Real-World Application and Testing
In practical testing, researchers created a Meterpreter reverse shell payload using the Metasploit Framework’s `msfvenom` tool. This payload was then encrypted using XOR encryption and executed using direct syscalls. The result was a complete bypass of the latest Windows Defender protections, with the malicious code running undetected.
Notably, this technique does not write any malicious artifacts to disk, further reducing the likelihood of detection. The researchers observed that this method has been viable since at least 2022, with various modifications, and continues to be effective against the latest Windows Defender updates as of 2025.
Industry Response and Recommendations
Microsoft has previously addressed similar bypass techniques, stating that they have limited practical applicability since they often require user interaction to execute. However, security experts argue that such techniques could be easily incorporated into broader attack chains, increasing their potential impact.
To mitigate the risks associated with these advanced bypass techniques, researchers recommend that Microsoft implement kernel-level monitoring of syscalls rather than relying solely on user-mode hooks. Kernel-level monitoring would provide a more robust defense against direct syscall attacks by allowing security solutions to observe and intercept malicious activities at a lower level of the operating system.

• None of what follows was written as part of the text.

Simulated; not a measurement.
{"formula": "TiAl2", "space_group": "I4_1/amd", "property": "optical response and colour of a metal", "method": {"name": "r²SCAN", "program": "dft", "known_error": "In our tests on 21 metals, its reflectance near 633 nm missed the measured one by 4 percentage points in the median, but by 19 to 28 in copper, TiN and AuAl₂, and in an earlier test by 38 in VN."}, "notes": ["The spectrum is that of independent particles, without local fields or spin–orbit coupling. The free electrons' damping isn't calculated, but taken as 0.1 eV. The transitions between bands are smeared by 0.1 eV, and their lifetimes, which would smooth peaks and dips, are left out.", "A reflectance is a flat surface's at normal incidence, and the colour is that of its mirror reflection in daylight. They and ε are means over polarisations. The film is free-standing and has that mean ε, and the sunlight is AM1.5G. The sphere is far smaller than the wavelength, and a value for a range is a mean over photon energy.", "The lowest plasmon is taken as the first energy at which ε₁ rises through zero with an ε₂ under 2, or under 5 if that zero is sharp. The strongest peak of energy loss can lie far higher. Over 8 eV ε₁ often grazes zero, so the plasmon can be many eV wide, and another zero could have counted. Its energy hasn't been tested against measurement."], "values": {"unscreened_plasma_energy_of_free_electrons_eV": 3.4, "least_unscreened_plasma_energy_over_polarisations_eV": 2.7, "polarisation_of_plasmon_and_onset": "across c", "lowest_plasmon_eV": 16.69, "interband_onset_eV": null, "reflectance_percent": {"450 nm": 48, "550 nm": 54, "633 nm": 55, "650 nm": 55}, "permittivity_at_633_nm": {"ε1": 0.56, "ε2": 22}, "interband_ε2": {"0.5 eV": 66, "0.75 eV": 48, "1 eV": 37, "1.25 eV": 31, "1.5 eV": 27, "2 eV": 21, "3 eV": 14, "5 eV": 15}, "colour_CIELAB": {"L*": 78, "a*": -1, "b*": 5, "C*": 5}, "sunlight_absorbed_by_an_opaque_piece_percent": 43, "daylight_through_a_10_nm_film_percent": 23, "width_of_hyperbolic_range_eV": 0.0, "absorption_of_a_small_sphere_in_water_um2_per_um3": {"400 to 700 nm": 15, "700 to 1350 nm": 4.8}, "mean_interband_ε2_from_800_to_2500_nm": 40}, "structure": {"origin_choice": 2, "cell": {"a": 3.95, "c": 24.164}, "sites": [["Ti", "8e", 0, 0.25, 0.297], ["Al", "8e", 0, 0.25, 0.125], ["Al", "8e", 0, 0.25, 0.7887]], "relaxed_in": "r²SCAN", "starting_structure": "a calculated one from the Materials Project"}, "ground_state": {"method": "r²SCAN", "program": "dft", "energy_above_hull_meV_per_atom": 0, "magnetic_order": "none"}, "notes_on_the_results": {"notes": ["The free electrons' plasma energy is 3.40 eV (3.7 across c and 2.7 along c). The plasmon is given for light polarised across c, where the crystal conducts best. That polarisation's ε₁ first rises through zero at 0.92 eV, but with an ε₂ of 31 that is too damped to count as a plasmon. The lowest zero that is sharp, or has little loss, is the plasmon at 16.69 eV.", "Up to 8 eV, the mean ε₂ of the transitions between bands has a local peak of 16 at 5.4 eV. For light polarised across c, the ε₂ of the transitions between bands is already over 1 at 0.3 eV, the lowest energy that is looked at, so no onset is given. A clear window, in which it stays under 1 just above the plasmon, is looked for only where the plasmon lies under 5 eV.", "At 633 nm, by axis, ε is 1.4 + 22i across c and −1.1 + 20i along c.", "The absorption of a small sphere of it in water has no strong, clear peak between 0.5 and 5 eV, but rises to 32 μm² per μm³ by 5 eV. The sphere's plasmon needs ε₁ near −3.5 and a small ε₂.", "From 0.92 eV to 2.16 eV, ε₁ is negative for one polarisation and positive for another, and that is the widest of several such stretches. But to count as hyperbolic it has to be larger in size than ε₂ in both, and no such range is 0.05 eV wide. Within that stretch it comes nearest at 1.36 eV, where ε is 2.9 + 28i across c and −5.6 + 34i along c."]}, "run_times": {"this_property": ["r²SCAN single point with independent-particle optics (12 atoms, 324 k-points, 77 empty bands): 5.8 min on 4 vCPUs (AMD EPYC)."]}}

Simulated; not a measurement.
{"formula": "Ba3P3O10Cl", "space_group": "Pca2_1", "property": "relaxed structure and ground state", "method": {"name": "BLYP", "program": "dft", "in_general": "The crystal is relaxed with density functional theory in a plane-wave PAW code, using BLYP, a GGA functional, with spin. DFT starts from a learned potential's guess (PET-MAD or PET-OMat) where that lies near the starting structure, and from the starting structure too where the guess goes far. A few collinear magnetic orders are tried wherever a moment survives, and the relaxation keeps the starting symmetry unless such an order lowers it. All this is at 0 K, for perfectly ordered crystals, without zero-point energy, spin–orbit coupling, a Hubbard U or long-range dispersion forces."}, "structure": {"cell": {"a": 14.682, "b": 5.752, "c": 14.534}, "sites": [["Ba", "4a", 0.0592, 0.0021, 0], ["Ba", "4a", 0.1838, 0.4925, 0.4257], ["Ba", "4a", 0.2012, 1.0056, 0.7127], ["P", "4a", 0.034, 0.5055, 0.6532], ["P", "4a", 0.0812, 0.5122, 0.8589], ["P", "4a", 0.1744, 0.4869, 0.134], ["O", "4a", 0.0067, 0.5251, 0.9321], ["O", "4a", 0.0239, 0.5388, 0.7622], ["O", "4a", 0.05, 0.2517, 0.63], ["O", "4a", 0.0653, 0.4045, 0.1224], ["O", "4a", 0.0998, 0.6815, 0.6129], ["O", "4a", 0.1321, 0.2786, 0.8573], ["O", "4a", 0.1466, 0.722, 0.8634], ["O", "4a", 0.1807, 0.7369, 0.0979], ["O", "4a", 0.2022, 0.4591, 0.2344], ["O", "4a", 0.2192, 0.3025, 0.0715], ["Cl", "4a", 0.1275, 0.9893, 0.372]], "relaxed_in": "BLYP", "starting_structure": "a measured one from the Crystallography Open Database", "before_relaxation": {"space_group": "Pca2_1", "cell": {"a": 14.277, "b": 5.597, "c": 14.159}, "sites": [["Ba", "4a", 0.0577, 0.0127, 0], ["Ba", "4a", 0.1829, 0.4991, 0.4269], ["Ba", "4a", 0.2027, 0.9973, 0.7132], ["P", "4a", 0.0349, 0.5034, 0.6515], ["P", "4a", 0.0852, 0.5137, 0.8594], ["P", "4a", 0.1774, 0.4913, 0.1316], ["O", "4a", 0.0082, 0.5182, 0.9326], ["O", "4a", 0.0298, 0.5447, 0.7604], ["O", "4a", 0.0508, 0.2467, 0.6299], ["O", "4a", 0.0676, 0.4099, 0.1254], ["O", "4a", 0.098, 0.6797, 0.605], ["O", "4a", 0.1385, 0.2804, 0.8571], ["O", "4a", 0.1481, 0.7301, 0.8671], ["O", "4a", 0.1841, 0.7352, 0.0879], ["O", "4a", 0.208, 0.4827, 0.2329], ["O", "4a", 0.2205, 0.2921, 0.0728], ["Cl", "4a", 0.1205, 0.9963, 0.3612]]}}, "values": {"volume_Å3_per_atom": 18.05, "density_g_per_cm3": 3.79, "formation_energy_eV_per_atom": -2.736, "band_gap_eV": 5.15, "least_direct_gap_eV": 5.15, "magnetic_order": "none"}, "measured": ["Measured at an unlisted temperature: a = 14.277 Å, b = 5.597 Å and c = 14.159 Å (Yu et al., Journal of the American Chemical Society, 2013; COD 4120694). The relaxed volume is 8.5% larger. In the measured cell, the relaxed fractional coordinates put every atom within 0.17 Å of its measured place."], "notes_on_the_results": {"notes": ["Relaxed Ba₃P₃O₁₀Cl: space group Pca2_1, 68 atoms in the primitive cell, 18.05 Å³ per atom, 3.79 g/cm³", "Neighbours: Ba1 has 9 O at 2.74 to 3.38 Å and 1 Cl at 3.31 Å [1 more O at 3.87 Å]. Ba2 has 7 O at 2.78 to 3.49 Å and 2 Cl at 3.08 and 3.11 Å [2 more O at 3.82 to 3.87 Å]. Ba3 has 8 O (7 at 2.79 to 2.99 and 1 at 3.46 Å) and 1 Cl at 3.42 Å [1 more O at 3.81 Å]. P1, P2 and P3 have 4 O at 1.52 to 1.68 Å. O1, O6, O7 and O10 have 1 P at 1.53 to 1.54 Å and 3 Ba at 2.78 to 3.26 Å. O2 has 2 P at 1.60 and 1.65 Å (142° apart). O3 has 1 P at 1.52 Å and 2 Ba at 2.88 and 2.89 Å. O4 has 2 P at 1.61 and 1.68 Å (138° apart) and 1 Ba at 2.92 Å. O5 has 1 P at 1.52 Å and 3 Ba (1 at 2.79, 1 at 3.18 and 1 at 3.38 Å). O8 and O9 have 1 P at 1.52 to 1.53 Å and 3 Ba (2 at 2.74 to 2.99 and 1 at 3.46 to 3.49 Å). Cl has 4 Ba at 3.08 to 3.42 Å. The shortest Ba–P distance is 3.50 Å.", "Formation energy: −2.736 eV per atom, from bcc Ba (space group Im-3m), black P (space group Cmce; measured enthalpies usually start from red P or else from white P, which lies higher), O₂ molecules and Cl₂ molecules.", "Magnetism: no moments survive from a start with parallel spins.", "Band gap (BLYP): 5.15 eV, direct, at Γ."]}, "run_times": {"this_calculation": ["The learned potential PET-MAD, first guess at the structure, which DFT may not use (68 atoms): 23 s on 4 vCPUs (Intel Xeon).", "BLYP single point, 2 runs (68 atoms): 30 s (8 k-points, spin-polarised) and 82 s (32 k-points) on 16 vCPUs.", "BLYP relaxation (68 atoms, 8 k-points, 9 steps): 48 s on 16 vCPUs (AMD EPYC).", "BLYP single point with band energies, 2 runs (68 atoms, 8 k-points): 90 s (bands at 4 k-points) and 1.7 min (bands at 24 k-points) on 16 vCPUs (Intel Xeon).", "Together these used 95 vCPU-minutes."]}}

Organizations are also advised to deploy additional security layers beyond Windows Defender, particularly solutions that can monitor behavior at the kernel level. Implementing application whitelisting and restricting administrative privileges can further reduce the risk of such sophisticated bypass techniques.
Conclusion
The discovery of this bypass technique underscores the evolving nature of cybersecurity threats and the need for continuous advancements in defensive measures. By understanding and addressing these sophisticated methods, organizations can better protect their systems against emerging threats.